New I have couple of RA / TA positions, could be turned into PhD positions dependent on satisfactory performance. Contact me for details.

CS 491: Natural Language Processing (Odd Semester)

Lecture 1



8th Aug, 2015



Regular Expression for tokenization and sentence boundary identification.


Find out data set for your respective languages on Twitter/Facebook

Run tokenization and sentence boundary identification on the data



Lecture 2

Minimum Edit Distance - Spell Correction


22nd Aug, 2015



Write codes for MED: normal, alignment, and weighted.


Run on the data I provided

More details in mail


Lecture 3

Web Page Indexing - Basics


5th Sept, 2015



Create Positional Index File for you language

Will give individual query to each group and the group has to send me the output.

Download Corpus: Choose your language. Choose any 5K docs.

◆ **Problem**
Do these statements agree with the course page above: (a) Lecture 2 covers minimum edit distance; (b) all groups will get the same query; (c) the data set for Lecture 1 is to come from Twitter or Facebook? Answer yes or no for each and quote the deciding words.

◆ **Information**
Relaxed structures: Hf4MoPd3

One point defect at a time was put into Hf4MoPd3: Hf-on-Mo antisite; Hf vacancy (8-fold site); Mo-on-Hf antisite (8-fold site). The perfect cell has 32 atoms. Its lattice was held, and the atoms relaxed.

A neutral Hf-on-Mo antisite in Hf4MoPd3 (P4/mmm), 32-atom cell, relaxed in r2SCAN:
{"group": "I4/mmm", "cell": {"a": 6.603, "c": 26.601}, "sites": [["Hf", "2a", 0, 0, 0], ["Hf", "16m", 0.2422, 0.2422, 0.4383], ["Hf", "16m", 0.2448, 0.2448, 0.1875], ["Mo", "2b", 0, 0, 0.5], ["Mo", "4c", 0, 0.5, 0], ["Pd", "4d", 0, 0.5, 0.25], ["Pd", "4e", 0, 0, 0.1225], ["Pd", "4e", 0, 0, 0.2574], ["Pd", "4e", 0, 0, 0.3702], ["Pd", "8g", 0, 0.5, 0.1264]]}

A neutral Hf-on-Mo antisite in Hf4MoPd3 (P4/mmm), 32-atom cell, relaxed in PBEsol:
{"group": "I4/mmm", "cell": {"a": 6.527, "c": 26.606}, "sites": [["Hf", "2a", 0, 0, 0], ["Hf", "16m", 0.2426, 0.2426, 0.4383], ["Hf", "16m", 0.2442, 0.2442, 0.1877], ["Mo", "2b", 0, 0, 0.5], ["Mo", "4c", 0, 0.5, 0], ["Pd", "4d", 0, 0.5, 0.25], ["Pd", "4e", 0, 0, 0.1219], ["Pd", "4e", 0, 0, 0.257], ["Pd", "4e", 0, 0, 0.3706], ["Pd", "8g", 0, 0.5, 0.1254]]}

A neutral Hf vacancy (8-fold site) in Hf4MoPd3 (P4/mmm), 32-atom cell, relaxed in r2SCAN:
{"group": "I4mm", "cell": {"a": 6.603, "c": 26.601}, "sites": [["Hf", "2a", 0, 0, 0.0619], ["Hf", "2a", 0, 0, 0.2963], ["Hf", "2a", 0, 0, 0.4401], ["Hf", "2a", 0, 0, 0.5603], ["Hf", "2a", 0, 0, 0.6851], ["Hf", "2a", 0, 0, 0.8188], ["Hf", "2a", 0, 0, 0.941], ["Hf", "4b", 0, 0.5, 0.0602], ["Hf", "4b", 0, 0.5, 0.1889], ["Hf", "4b", 0, 0.5, 0.3124], ["Hf", "4b", 0, 0.5, 0.4399], ["Mo", "8c", 0.2494, 0.2494, 0.0003], ["Pd", "8c", 0.2236, 0.2236, 0.7531], ["Pd", "8c", 0.2348, 0.2348, 0.3719], ["Pd", "8c", 0.2481, 0.2481, 0.6263]]}

A neutral Hf vacancy (8-fold site) in Hf4MoPd3 (P4/mmm), 32-atom cell, relaxed in PBEsol:
{"group": "I4mm", "cell": {"a": 6.527, "c": 26.606}, "sites": [["Hf", "2a", 0, 0, 0.0611], ["Hf", "2a", 0, 0, 0.2982], ["Hf", "2a", 0, 0, 0.4409], ["Hf", "2a", 0, 0, 0.5607], ["Hf", "2a", 0, 0, 0.6841], ["Hf", "2a", 0, 0, 0.8181], ["Hf", "2a", 0, 0, 0.9403], ["Hf", "4b", 0, 0.5, 0.0604], ["Hf", "4b", 0, 0.5, 0.1885], ["Hf", "4b", 0, 0.5, 0.3123], ["Hf", "4b", 0, 0.5, 0.4399], ["Mo", "8c", 0.2495, 0.2495, 0.0005], ["Pd", "8c", 0.2261, 0.2261, 0.7521], ["Pd", "8c", 0.2354, 0.2354, 0.3729], ["Pd", "8c", 0.2472, 0.2472, 0.1263]]}

A neutral Mo-on-Hf antisite (8-fold site) in Hf4MoPd3 (P4/mmm), 32-atom cell, relaxed in r2SCAN:
{"group": "I4mm", "cell": {"a": 6.603, "c": 26.601}, "sites": [["Hf", "2a", 0, 0, 0.0628], ["Hf", "2a", 0, 0, 0.2928], ["Hf", "2a", 0, 0, 0.4395], ["Hf", "2a", 0, 0, 0.5593], ["Hf", "2a", 0, 0, 0.683], ["Hf", "2a", 0, 0, 0.8199], ["Hf", "2a", 0, 0, 0.9416], ["Hf", "4b", 0, 0.5, 0.0609], ["Hf", "4b", 0, 0.5, 0.1903], ["Hf", "4b", 0, 0.5, 0.3124], ["Hf", "4b", 0, 0.5, 0.4401], ["Mo", "2a", 0, 0, 0.1911], ["Mo", "8c", 0.2499, 0.2499, 0.0001], ["Pd", "8c", 0.2195, 0.2195, 0.7527], ["Pd", "8c", 0.2375, 0.2375, 0.3726], ["Pd", "8c", 0.2459, 0.2459, 0.1253]]}

A neutral Mo-on-Hf antisite (8-fold site) in Hf4MoPd3 (P4/mmm), 32-atom cell, relaxed in PBEsol:
{"group": "I4mm", "cell": {"a": 6.527, "c": 26.606}, "sites": [["Hf", "2a", 0, 0, 0.0612], ["Hf", "2a", 0, 0, 0.2951], ["Hf", "2a", 0, 0, 0.4403], ["Hf", "2a", 0, 0, 0.56], ["Hf", "2a", 0, 0, 0.682], ["Hf", "2a", 0, 0, 0.8199], ["Hf", "2a", 0, 0, 0.9408], ["Hf", "4b", 0, 0.5, 0.061], ["Hf", "4b", 0, 0.5, 0.1897], ["Hf", "4b", 0, 0.5, 0.3121], ["Hf", "4b", 0, 0.5, 0.4399], ["Mo", "2a", 0, 0, 0.193], ["Mo", "8c", 0.25, 0.25, 0.5002], ["Pd", "8c", 0.2212, 0.2212, 0.7519], ["Pd", "8c", 0.237, 0.237, 0.3732], ["Pd", "8c", 0.2406, 0.2406, 0.1253]]}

◆ **Reply**
(a) Yes: "Minimum Edit Distance - Spell Correction"
(b) No: "Will give individual query to each group"
(c) Yes: "Find out data set for your respective languages on Twitter/Facebook"